The reasons for the Asian-Americans’ inability to assimilate into the Christian church, ethnic or otherwise, are complex. To be sure, race or racial prejudice is not one of them. Living in a racially diverse city, New Yorkers are used to the blending of ethnicity. There are very few places in the Big Apple where they can spend with people in a mono-racial setting. Most Asian-Americans are used to a racially diverse environment. Their inability to assimilate into the church is also not racial or linguistic. English is the primary language for Asian-Americans. Yet speaking the same language alone does not promote a sense of communal living. They have failed to be part of the church mainly because they have failed in their ontological search for cultural integrity and personal integration.

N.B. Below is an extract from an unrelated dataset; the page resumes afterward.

Computed values

amorphous oxide with a metal composition of In:Ga:Zn = 3:1:1, O atom (bonded to 3 In and 1 Zn; 3.01 Å from the defect) at an O vacancy holding two H (charge 0; as two H on metals; the missing O was bonded to 3 In and 1 Ga; nearest metals Ga at 1.8 Å, In at 2.3 Å, In at 2.7 Å, In at 2.7 Å and In at 3.4 Å) by LAK on r2SCAN geometries (remark: such values missed their lab check; a learned potential made the glass; the sign means little, as η is near 1) => quadrupole coupling C_Q of ¹⁷O 2.79 MHz
NiSc [Pm-3m, No. 221], r2SCAN lattice parameters and atomic positions by HSE06 + Boltzmann transport with a constant mean free path (remark: not checked against measurements) => transverse orbital magnetoresistance Δρ/ρ (averaged over three axes, with field times mean free path at 100 T nm) 0.39 %, transverse orbital magnetoresistance Δρ/ρ (averaged over three axes, with field times mean free path at 1000 T nm) 13 %, longitudinal orbital magnetoresistance Δρ/ρ (averaged over three axes, with field times mean free path at 100 T nm) 0.28 %, longitudinal orbital magnetoresistance Δρ/ρ (averaged over three axes, with field times mean free path at 1000 T nm) 8.3 %
titanium disilicide (TiSi2) [Fddd, No. 70], interstitial F (F_i) diffusion, shortest axis a, longest axis c, along the fastest diffusion direction [100], exposed to HF and H2 at 1 bar each, treated as a dilute solid solution with no compound forming by r2SCAN+rVV10 + harmonic transition-state theory on rescaled r2SCAN geometries and vibrations (remark: not checked against measurements) => log10 of the permeability in atoms/(m s) (100 °C) -21.3, log10 of the permeability in atoms/(m s) (400 °C) -4.0, log10 of the permeability in atoms/(m s) (800 °C) 4.1
[Ce(SO4)(OH)(H2O)6] in aqueous solution, dodecahedral, doublet, ligand bound by 1 sulfuryl O; ligand, in any protonation state: sulfate by B3LYP-D4/C-PCM with 12 explicit outer waters => mean bond length from Ce to the ligand's sulfuryl O 2.472 Å, mean bond length from Ce to hydroxide 2.424 Å, mean bond length from Ce to water 2.615 Å, number of hydrogen bonds donated to the outer waters 9, number of hydrogen bonds accepted from the outer waters 10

Because of who they are, Asian-Americans’ church experience is marginalized. They feel that they do not fit anywhere. They need to find a church where they can also find community, significance and transcendence. That church has to fulfill their innate desire to seek, protect and preserve their hyphenated identity. It seems to me, the church’s spiritual formation of its congregants has an identity process. The Christian faith is personal but not private. The way we live, move and have our being in Christ is always in the environment of other people who are just like us. To practice our faith in a community where we do not feel that we belong is the blanding of who we are.
What have emerged in some regions and are emerging in other parts of North America are Asian-American churches. These are churches whose congregants are a mixture of Asian-Americans whose ancestries are from Asia. In the last two decades or so, this church model seems to provide an inviting environment where they can enter without crossing cultural and social lines and where they can find and preserve their hyphenated identity. (This ministry model will be addressed more extensively in the fourth article.)